The approach was founded in Italy at the turn of the century by Maria Montessori, a physician whose first pupils were mentally retarded children hidden away in the asylums of Rome. When more traditional techniques proved fruitless, Dr. Montessori discovered that the asylum children could be reached on a sensory level. This breakthrough led to new methods and materials for all young children. Introduced in the United States in the early 1900s, the Montessori method experienced a brief flurry of popularity, then fell by the wayside as John Dewey's educational philosophy, which rejected authoritarian teaching methods, came to the fore.

By the late '50s, however, there was a Montessori revival in the US. Observers point to how the baby boom was crowding the nation's classrooms, giving rise to parental worries about quality. Some turned to Montessori to give their children a solid academic start. Then came the '60s, with its curriculum upheavals, giving parents new reasons to fret. Apprehensive that their youngsters wouldn't learn to read and write, they continued to turn to private Montessori programs for the basics.

Montessori teachers are trained not to cram heads with facts. Youngsters choose their own activity and their own pace. But they have to follow definite rules - proceeding in a prescribed sequence, finishing tasks, cleaning up, and leaving others alone. It's freer than most conventional schools, yet more structured than many in the ``alternative'' camp.

Today, parents have yet another concern: values and discipline. They don't want their children spitting expletives, talking back, and wiping jellied mouths on the draperies; and with both parents working, they don't have time to do the job themselves. Montessori helps take up the slack. ``Parents realize that moral aspects are very much a part of Montessori,'' without a religious connection, says Bretta Weiss, director of the American Montessori Society (AMS), a national accrediting organization in New York City.

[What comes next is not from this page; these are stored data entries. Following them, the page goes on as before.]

Relaxed structures from a DFT study of interstitial H in amorphous In-Ga-Zn oxide (In:Ga:Zn = 2:1:3)

They can include metastable forms and reference structures, such as a clean host or a free molecule. Learned potentials proposed many of the starting structures, and made any amorphous part.

A periodic cell (Ga12HIn24O90Zn36, charge +1), relaxed in r2SCAN:
163
Lattice="12.5601 0 0 0 12.5601 0 0 0 12.5601" pbc="T T T"
O 3.158 0.582 0.068
O 12.529 1.377 0.236
O 0.933 11.028 0.345
In 8.528 2.603 0.398
Zn 2.929 8.303 0.444
O 5.675 2.229 0.471
O 8.792 4.867 0.534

``What drew me to Montessori as the parent of a three-year-old,'' says Carol Zsolnay, a working mother, ``was that children are taught responsibility, and they're taught to respect and understand each other's strengths and weaknesses.''

Contrary to common belief, many working parents today also look for an atmosphere that's unhurried. ``They want to be sure there's no stress at all,'' says Jacqueline Bergen, executive director of the Near-North School, which is at capacity enrollment of 300, from toddlers of two through eighth graders. Although some Montessori schools span from 11 months to 13 years, the majority concentrate on the highly impressionable years of three to six.

Public school officials are aware of the Montessori cachet. Over the last decade, they have been using it in numerous cities to help reverse white flight. ``We thought it would attract Anglo parents to voluntarily send their young children (3- to 5-year-olds) to a part of the city that is primarily black and Hispanic,'' says Paula Biwer, Montessori coordinator at Mitchell Elementary School in Denver. ``We succeeded before the doors even opened.'' Next year Mitchell will expand its program to include the first grade.

Currently, about 50 Montessori programs operate in public schools across the nation, according to Jon Osterkorn, executive director of the Association Montessori Internationale - USA (AMI) in San Francisco, a national accrediting and parent organization founded by Maria Montessori. In Houston, some 50 parents from affluent areas camped out in February for four nights on Dodson Elementary grounds in the inner city to register their children for the public school's 11-year-old Montessori program.

According to Dr. Osterkorn, the Montessori method is well suited to culturally diverse classrooms because it takes individual children where they are - not where society thinks they should be at a particular age. Nobody is higher or lower; nobody is better or worse. Each tackles his or her own task - an approach that minimizes tensions, Montessori advocates say.

A major concern in Montessori circles is that the name isn't copyrighted, and anyone - trained or untrained - can hang out a shingle. It's up to parents to investigate. Monthly costs for primary youngsters, full day, range from about $40 to more than $500, with city rates in the Northeast being highest and rural rates in the West the lowest.